= Task directions =
Here is a listing. Set it down again exactly.

= Data extract =
--- --- ---

First-principles data

tiemannite (HgSe) | r²SCAN+rVV10 | formation energy -0.23 eV atom⁻¹; vs observed: formation enthalpy = -46 kJ/mol, or -0.24 eV/atom (298 K, thermochemical tables)
Ba7Ir2O12(O2) (space group C2, #5) | r2SCAN | calculated density 6.79 g/cm^3 | cohesion energy 5.18 eV atom⁻¹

--- --- ---

= Result below =
First-principles data

tiemannite (HgSe) | r²SCAN+rVV10 | formation energy -0.23 eV atom⁻¹; vs observed: formation enthalpy = -46 kJ/mol, or -0.24 eV/atom (298 K, thermochemical tables)
Ba7Ir2O12(O2) (space group C2, #5) | r2SCAN | calculated density 6.79 g/cm^3 | cohesion energy 5.18 eV atom⁻¹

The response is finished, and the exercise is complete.